Monday, January 5, 2009

Realities


The magic umbrella
Originally uploaded by KarensJilly

It's funny how every day can have a different character. Sometimes we don't see it, because we let monotony get the best of us, but I think I'm noticing it more now that I don't have many responsibilities to worry about, because of break.

For example, yesterday I didn't shower and didn't get dressed all day. I was generally feeling like a disgusting, dirty human being because of this and because my friends are all leaving me to go back to school. Not to mention PMS. (Yay TMI!) But the entire quality of my day changed when I looked at my phone around 5:30 - the first time I had bothered to do so all day - and had a text from my friend L (who I had thought was already back at school) asking if I wanted to get Chipotle for dinner. I was elated by a) the idea of getting out of the house and b) the surprise of knowing she was still in town when I thought I was all alone! I called her back and we had a very adventurous dinner time eating our burrito bols up at a makeout point at Tilden Park haha. There was a great view, a wild fox, and some creepy guys smoking pot who tried to get us to roll down the window to talk to them, but we left at that point...

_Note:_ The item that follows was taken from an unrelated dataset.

crystal  space group  case  method  remark  result
GaCuO2  P21/m  O vacancy, in the growth that favours it most  ML-r2SCAN+rVV10 with HSE06 band edges  further charges may be stable  defect formation energy with E_F halfway between the VBM and CBM 2.86 eV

Today has been a pretty relaxed day, in comparison. I've spent some time thinking about how silly it is to separate the ideas of a fun, frivolous life and the mundane parts of life like worrying madly about money (which I am actually doing, unfortunately). "Real life" tends to be what I call that mundane part of my existence, and the fun, introspective side is too often deemed unrealistic. But both are real, sometimes too much so.

For example, I went to my grandfather's house today, where a piano lives, to try my hand at the keys after what is surely years of not playing seriously. I just played. I played arpeggios and old pieces, and my motor memory strained pathetically to re-create the chords and phrases. It was good for me, but very frustrating, very real.